### WORK REQUEST
Can the data below be echoed back word for word?

### DATASET CONTENT
· · ·

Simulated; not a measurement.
{"formula": "Bi2Te3", "space_group": "R-3m", "property": "sound speeds, the Debye temperature, and rough estimates of the thermal conductivity", "method": {"name": "Christoffel's equation for sound, starting from the crystal as relaxed in r²SCAN", "program": "dft", "run_in": "r²SCAN", "by_quantity": ["Debye temperature, longitudinal speed of sound, transverse speed of sound: r²SCAN, from the elastic constants"], "in_general": "The elastic constants, from strained cells in the ground state's own method, give the speeds and the Debye temperature. Cahill's model gives the conductivity of a glass, and Slack's formula a rough one for the crystal, with no scattering calculated and the anharmonicity guessed from Poisson's ratio. In our test on 51 measured crystals, with r²SCAN's elastic constants, Slack's was typically off by a factor of 2.6, either way. The ground state's own program gives the stresses. Our own scripts fit the elastic constants to them, and apply the published formulas.", "caveats": ["r²SCAN has no long-range dispersion forces, so any speed that rests on contacts between neutral layers, chains or molecules is unsure."]}, "notes": ["r²SCAN has no long-range dispersion forces, so any speed that rests on contacts between neutral layers, chains or molecules is unsure."], "values": {"longitudinal_sound_speed_of_a_polycrystal_in_km/s": 2.27, "shear_sound_speed_of_a_polycrystal_in_km/s": 1.35, "Debye_mean_of_the_sound_speeds_in_km/s": 1.4, "highest_sound_speed_in_any_direction_in_km/s": 2.94, "lowest_sound_speed_in_any_direction_in_km/s": 1.04, "acoustic_impedance_of_a_polycrystal_in_MRayl": 16.5, "Debye_temperature_from_the_elastic_constants_in_K": 126, "least_lattice_thermal_conductivity_at_300_K_by_Cahill's_model_in_W/(m_K)": 0.25, "lattice_thermal_conductivity_at_300_K_by_Slack's_formula_in_W/(m_K)": 2.0}, "structure": {"cell": {"a": 4.417, "c": 32.441}, "sites": [["Bi", "6c", 0, 0, 0.3966], ["Te", "3a", 0, 0, 0], ["Te", "6c", 0, 0, 0.2175]], "relaxed_in": "r²SCAN", "starting_structure": "a measured one from the Crystallography Open Database"}, "notes_on_the_results": {"notes": ["Sound, from the elastic constants by the DFT code's r²SCAN: in a polycrystal 2.27 km/s lengthwise and 1.35 in shear, from a bulk modulus of 19.8 GPa, a shear modulus of 13.2 GPa and a density of 7.28 g/cm³. Its acoustic impedance is 16.5 MRayl.", "The three waves' speeds in km/s are 2.91, 1.84 and 1.04 along a; 1.55, 1.15 and 1.15 along c. Over all directions they range from 1.04 to 2.94.", "Debye temperature: 126 K, from a mean speed of 1.40 km/s, which is over the single crystal's directions and weights the slowest waves most.", "Cahill's model gives 0.25 W/(m K) at 300 K for the conductivity that its lattice would have as a glass, which is roughly the least that it could have.", "Slack's formula gives 2 W/(m K) at 300 K, for 5 atoms in the primitive cell and a Grüneisen parameter of 1.40, which is only guessed from Poisson's ratio, 0.23. No scattering of phonons was calculated."]}, "run_times": {"this_calculation": ["r²SCAN relaxation in a fixed cell for the elastic constants, 5 runs (5 atoms, 392 k-points): from 16 s (3 steps) to 31 s (4 steps) on 16 vCPUs (Intel Xeon), summing to 2.0 min.", "r²SCAN single point for the elastic constants (5 atoms, 392 k-points): 6 s on 4 vCPUs (Intel Xeon).", "Together these used 33 vCPU-minutes."]}}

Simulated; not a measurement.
{"formula": "PbBi4Te7", "space_group": "P-3m1", "property": "effective masses", "method": {"name": "r²SCAN+rVV10 without spin–orbit coupling or phonons, as the bare bands' conductivity masses, averaged over each edge's carriers at 300 K", "program": "The DFT code and BoltzTraP2 26.3.1", "known_error": "In our tests on two lead chalcogenides, of whose gaps spin–orbit coupling takes much, masses without it were about four times the measured ones or more."}, "notes": ["A carrier's mass is the harmonic mean over directions.", "The distance to the next band is the least at one k-point, among the states within 0.1 eV of the edge.", "The remaining notes are on the crystal's structure and ground state.", "The ground state's two gaps alone don't show whether spin–orbit coupling has inverted the bands.", "Without spin–orbit coupling, the gap in r²SCAN+rVV10 of a compound of Pb, Bi or Po can be far wider than the real one, as it is in PbTe and Bi₂Te₃.", "With spin–orbit coupling a gap in r²SCAN+rVV10 is usually too narrow, unless the bands are inverted, so it needn't be nearer the real one than the gap without."], "caution": "Some of these results are doubtful; see the notes after them.", "values": {"electron_mass_mₑ": 0.26, "electron_masses_by_direction_mₑ": {"in the ab plane": 0.18, "along c": 2.9}, "electron_density_of_states_mass_mₑ": 0.29, "effective_density_of_conduction_states_at_300_K_per_cm3": 3.9e+18, "conduction_bottom_at": "A", "distance_to_the_next_conduction_band_eV": 0.18, "hole_mass_mₑ": 0.28, "hole_masses_by_direction_mₑ": {"in the ab plane": 0.2, "along c": 1.2}, "hole_density_of_states_mass_mₑ": 0.29, "effective_density_of_valence_states_at_300_K_per_cm3": 4e+18, "valence_top_at": "A", "distance_to_the_next_valence_band_eV": 0.03}, "measured": ["Measured: electron mass 0.29 m_e (298 K, effective carrier mass, strongly degenerate n-type, plasma-edge reflectivity).", "Measured: electron mass 0.29 m_e (strongly degenerate n-type, plasma edge reflectivity).", "Measured: electron mass 0.29 m_e (effective carrier mass, strongly degenerate n-type, plasma edge reflectivity)."], "structure": {"cell": {"a": 4.423, "c": 24.685}, "sites": [["Pb", "1a", 0, 0, 0], ["Bi", "2d", "1/3", "2/3", 0.1616], ["Bi", "2d", "1/3", "2/3", 0.4179], ["Te", "1b", 0, 0, 0.5], ["Te", "2c", 0, 0, 0.2299], ["Te", "2d", "1/3", "2/3", 0.651], ["Te", "2d", "1/3", "2/3", 0.9207]], "relaxed_in": "r²SCAN+rVV10", "starting_structure": "a calculated one from the Materials Project"}, "ground_state": {"method": "r²SCAN+rVV10", "program": "dft", "energy_above_hull_meV_per_atom": 1, "magnetic_order": "none"}, "notes_on_the_results": {"notes": ["Spin–orbit coupling, which is left out, takes much of HSE06's gap, so the real masses may be far from these, and even several times lighter.", "Spin–orbit coupling may invert these bands, which would make these masses false.", "With spin–orbit coupling the conduction bottom is at Γ, so the electrons' masses may differ from these.", "With spin–orbit coupling the valence top is at Γ, so the holes' masses may differ from these."]}, "run_times": {"this_property": ["r²SCAN+rVV10 single point with band energies, 6 runs (12 atoms, 98 k-points): from 11 s (bands at 27 k-points) to 35 s (bands at 320 k-points) on 16 vCPUs (AMD EPYC), summing to 2.3 min.", "BoltzTraP2, band interpolation and Boltzmann transport (12 atoms, 7 bands, 522 irreducible k-points): 19 s on 4 vCPUs (AMD EPYC).", "Together these used 38 vCPU-minutes."]}}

· · ·

### ANSWER
Simulated; not a measurement.
{"formula": "Bi2Te3", "space_group": "R-3m", "property": "sound speeds, the Debye temperature, and rough estimates of the thermal conductivity", "method": {"name": "Christoffel's equation for sound, starting from the crystal as relaxed in r²SCAN", "program": "dft", "run_in": "r²SCAN", "by_quantity": ["Debye temperature, longitudinal speed of sound, transverse speed of sound: r²SCAN, from the elastic constants"], "in_general": "The elastic constants, from strained cells in the ground state's own method, give the speeds and the Debye temperature. Cahill's model gives the conductivity of a glass, and Slack's formula a rough one for the crystal, with no scattering calculated and the anharmonicity guessed from Poisson's ratio. In our test on 51 measured crystals, with r²SCAN's elastic constants, Slack's was typically off by a factor of 2.6, either way. The ground state's own program gives the stresses. Our own scripts fit the elastic constants to them, and apply the published formulas.", "caveats": ["r²SCAN has no long-range dispersion forces, so any speed that rests on contacts between neutral layers, chains or molecules is unsure."]}, "notes": ["r²SCAN has no long-range dispersion forces, so any speed that rests on contacts between neutral layers, chains or molecules is unsure."], "values": {"longitudinal_sound_speed_of_a_polycrystal_in_km/s": 2.27, "shear_sound_speed_of_a_polycrystal_in_km/s": 1.35, "Debye_mean_of_the_sound_speeds_in_km/s": 1.4, "highest_sound_speed_in_any_direction_in_km/s": 2.94, "lowest_sound_speed_in_any_direction_in_km/s": 1.04, "acoustic_impedance_of_a_polycrystal_in_MRayl": 16.5, "Debye_temperature_from_the_elastic_constants_in_K": 126, "least_lattice_thermal_conductivity_at_300_K_by_Cahill's_model_in_W/(m_K)": 0.25, "lattice_thermal_conductivity_at_300_K_by_Slack's_formula_in_W/(m_K)": 2.0}, "structure": {"cell": {"a": 4.417, "c": 32.441}, "sites": [["Bi", "6c", 0, 0, 0.3966], ["Te", "3a", 0, 0, 0], ["Te", "6c", 0, 0, 0.2175]], "relaxed_in": "r²SCAN", "starting_structure": "a measured one from the Crystallography Open Database"}, "notes_on_the_results": {"notes": ["Sound, from the elastic constants by the DFT code's r²SCAN: in a polycrystal 2.27 km/s lengthwise and 1.35 in shear, from a bulk modulus of 19.8 GPa, a shear modulus of 13.2 GPa and a density of 7.28 g/cm³. Its acoustic impedance is 16.5 MRayl.", "The three waves' speeds in km/s are 2.91, 1.84 and 1.04 along a; 1.55, 1.15 and 1.15 along c. Over all directions they range from 1.04 to 2.94.", "Debye temperature: 126 K, from a mean speed of 1.40 km/s, which is over the single crystal's directions and weights the slowest waves most.", "Cahill's model gives 0.25 W/(m K) at 300 K for the conductivity that its lattice would have as a glass, which is roughly the least that it could have.", "Slack's formula gives 2 W/(m K) at 300 K, for 5 atoms in the primitive cell and a Grüneisen parameter of 1.40, which is only guessed from Poisson's ratio, 0.23. No scattering of phonons was calculated."]}, "run_times": {"this_calculation": ["r²SCAN relaxation in a fixed cell for the elastic constants, 5 runs (5 atoms, 392 k-points): from 16 s (3 steps) to 31 s (4 steps) on 16 vCPUs (Intel Xeon), summing to 2.0 min.", "r²SCAN single point for the elastic constants (5 atoms, 392 k-points): 6 s on 4 vCPUs (Intel Xeon).", "Together these used 33 vCPU-minutes."]}}

Simulated; not a measurement.
{"formula": "PbBi4Te7", "space_group": "P-3m1", "property": "effective masses", "method": {"name": "r²SCAN+rVV10 without spin–orbit coupling or phonons, as the bare bands' conductivity masses, averaged over each edge's carriers at 300 K", "program": "The DFT code and BoltzTraP2 26.3.1", "known_error": "In our tests on two lead chalcogenides, of whose gaps spin–orbit coupling takes much, masses without it were about four times the measured ones or more."}, "notes": ["A carrier's mass is the harmonic mean over directions.", "The distance to the next band is the least at one k-point, among the states within 0.1 eV of the edge.", "The remaining notes are on the crystal's structure and ground state.", "The ground state's two gaps alone don't show whether spin–orbit coupling has inverted the bands.", "Without spin–orbit coupling, the gap in r²SCAN+rVV10 of a compound of Pb, Bi or Po can be far wider than the real one, as it is in PbTe and Bi₂Te₃.", "With spin–orbit coupling a gap in r²SCAN+rVV10 is usually too narrow, unless the bands are inverted, so it needn't be nearer the real one than the gap without."], "caution": "Some of these results are doubtful; see the notes after them.", "values": {"electron_mass_mₑ": 0.26, "electron_masses_by_direction_mₑ": {"in the ab plane": 0.18, "along c": 2.9}, "electron_density_of_states_mass_mₑ": 0.29, "effective_density_of_conduction_states_at_300_K_per_cm3": 3.9e+18, "conduction_bottom_at": "A", "distance_to_the_next_conduction_band_eV": 0.18, "hole_mass_mₑ": 0.28, "hole_masses_by_direction_mₑ": {"in the ab plane": 0.2, "along c": 1.2}, "hole_density_of_states_mass_mₑ": 0.29, "effective_density_of_valence_states_at_300_K_per_cm3": 4e+18, "valence_top_at": "A", "distance_to_the_next_valence_band_eV": 0.03}, "measured": ["Measured: electron mass 0.29 m_e (298 K, effective carrier mass, strongly degenerate n-type, plasma-edge reflectivity).", "Measured: electron mass 0.29 m_e (strongly degenerate n-type, plasma edge reflectivity).", "Measured: electron mass 0.29 m_e (effective carrier mass, strongly degenerate n-type, plasma edge reflectivity)."], "structure": {"cell": {"a": 4.423, "c": 24.685}, "sites": [["Pb", "1a", 0, 0, 0], ["Bi", "2d", "1/3", "2/3", 0.1616], ["Bi", "2d", "1/3", "2/3", 0.4179], ["Te", "1b", 0, 0, 0.5], ["Te", "2c", 0, 0, 0.2299], ["Te", "2d", "1/3", "2/3", 0.651], ["Te", "2d", "1/3", "2/3", 0.9207]], "relaxed_in": "r²SCAN+rVV10", "starting_structure": "a calculated one from the Materials Project"}, "ground_state": {"method": "r²SCAN+rVV10", "program": "dft", "energy_above_hull_meV_per_atom": 1, "magnetic_order": "none"}, "notes_on_the_results": {"notes": ["Spin–orbit coupling, which is left out, takes much of HSE06's gap, so the real masses may be far from these, and even several times lighter.", "Spin–orbit coupling may invert these bands, which would make these masses false.", "With spin–orbit coupling the conduction bottom is at Γ, so the electrons' masses may differ from these.", "With spin–orbit coupling the valence top is at Γ, so the holes' masses may differ from these."]}, "run_times": {"this_property": ["r²SCAN+rVV10 single point with band energies, 6 runs (12 atoms, 98 k-points): from 11 s (bands at 27 k-points) to 35 s (bands at 320 k-points) on 16 vCPUs (AMD EPYC), summing to 2.3 min.", "BoltzTraP2, band interpolation and Boltzmann transport (12 atoms, 7 bands, 522 irreducible k-points): 19 s on 4 vCPUs (AMD EPYC).", "Together these used 38 vCPU-minutes."]}}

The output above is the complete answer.